_WHAT THE TASK ASKS:_ Word for word, copy the line containing "According to r²SCAN, AlRu" and each line after it in the records below, ending with the last line.

_Stored data entries:_

DFT results

According to GGA-PBEsol, Al2GaN3 [I4/mmm, #139] has a Debye temperature (elastic) of 972.5 K.
At the GGA-PBEsol level, TaRuCo2 [P4/mmm] shows a Debye temperature (elastic) of 463.9 K.
At the GGA-PBEsol level, lonsdaleite (C) [P63/mmc] shows a Debye temperature (elastic) of 2240 K. In experiments on C (diamond, Fd-3m), the Debye temperature is 1860 K (approximate value).
At the GGA-PBE level, Ca2SrNSb [P4/mmm, #123] shows a Debye temperature (elastic) of 372.2 K.
According to r²SCAN, AlRu [P63/mmc] has a Debye temperature (elastic) of 523.2 K.
According to r²SCAN, MoHfN [P3m1, #156] has a Debye temperature (elastic) of 457.9 K.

_RESULT BELOW:_
According to r²SCAN, AlRu [P63/mmc] has a Debye temperature (elastic) of 523.2 K.
According to r²SCAN, MoHfN [P3m1, #156] has a Debye temperature (elastic) of 457.9 K.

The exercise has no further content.